[gurps] Tinker's Starship?

Onno Meyer Onno.Meyer at gmx.de
Sun Jun 22 07:06:41 CDT 2008


> Setting:  A vast federation/alliance/empire with worlds of differing tech 
> levels from about TL6 - TL13.

GURPS Traveller has put a lot of thought into multi-TL empires, mostly 
to reconcile the 'canon' of differing TLs with the free trade rules in 
Far Trader. 

The key question: is the listed TL the maximum locally available TL or 
the maximum locally sustainable TL? If there is trade between TL13 and 
TL6 worlds, how long will TL6 worlds stay genuine TL6? And how do you 
describe TL6 heavy industry and farms with TL13 cell phones and space
transport? How long will the heavy industry stay TL6 if you can send 
your best and brightest to a TL13 university? The terms of the 
scholarship could make them come back for a couple of years with 
their fancy education. If they don't want to return to a backwoods 
planet, well, sue for immediate repayment with compound interest ...

Star Trek is another example of starships (with replicators, not 
nanofactories) and far-flung colonies. Of course a TV series can
get away with more economic ambiguity and just plain silliness than 
a game. 

> The ship:
> TL13 Important items:  Enough armor and weaponry to make pirates give second 
> and third thoughts to attacking. 

Q: Why do we get so many pirate attacks at the Somali coast, but not 
   in the North Sea? 
A: The EU has problems, but it ain't that dysfunctional yet :-)

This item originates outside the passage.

{"compound": "reaction Mo(CH2CHCH2)Cp(CO)2* → Mo(CH2CHCH2)(CO)2* + (Cp)* on Mo(321)", "method": "rev-vdW-DF2", "remark": "this method missed its lab check; the barrier may be far too high, as the path may not begin at the reactant's lowest pose", "E_a from the adsorbed reactant [eV]": 1.05, "transition-state energy relative to the gas-phase reactant [eV]": -4.64}
{"compound": "CHCHCHCHCH(a) → CHCHCHCHC(a) + H(a) on the Ru(0001) facet", "method": "rev-vdW-DF2", "remark": "this method missed its lab check", "E_a from the adsorbed reactant [eV]": 0.15}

Is your federation/alliance/empire corrupt enough to allow piracy?
Such 'interesting times' make for good adventures, but can a TL13
society live that way or will the economy suffer and decay?

> Cargo capacity about that of a 
> supertanker, with additional space devoted to a nanofactory tank big enough 
> to build a TL8 naval destroyer inside the tank, plus several smaller ones of 
> differing capacity.  A genius, high-capacity megaframe computer with lots of 
> storage space for templates.  Most of the cargo space is devoted to carrying 
> rare elements (such as rhenium down to titanium).  They also have several 
> chrysalis machines.

* Being mobile will increase the pricetag of your factory complex
  and the operating costs. 

* Moving to the customer and the most common raw materials makes 
  the factory responsive to customer needs and cuts those parts 
  of the transport bill. 

* How those two balance depends on travel and communication speed:

  Is moving to the customer the only way to learn their needs in
  time to fill them? Or are they just an interstellar phone call 
  away?

  Will the expensive factory spend months idle in transit or can 
  it travel fast enough to be kept busy working on the basic load 
  of on-board raw materials?

> The business:
> Going to various lower tech worlds to build items that they cannot, or at 
> least not easily.  The "host world" supplies common materials like iron, 
> carbon, etc.  Also, performing biotech transformations.  Then move on to the 
> next world after a period of time.

How will they pay?

> QUESTION:  Is this a viable business?  Is it more viable if it is restricted 
> or illegal to give those lower tech worlds the tech?  Does it need more 
> cargo space for rare elements?  What would it take to make it viable?

Depends on the quality of law enforcement. In a functional state,
breaking the law in a large, armed starship means the local cops 
will call in the Navy if they have to.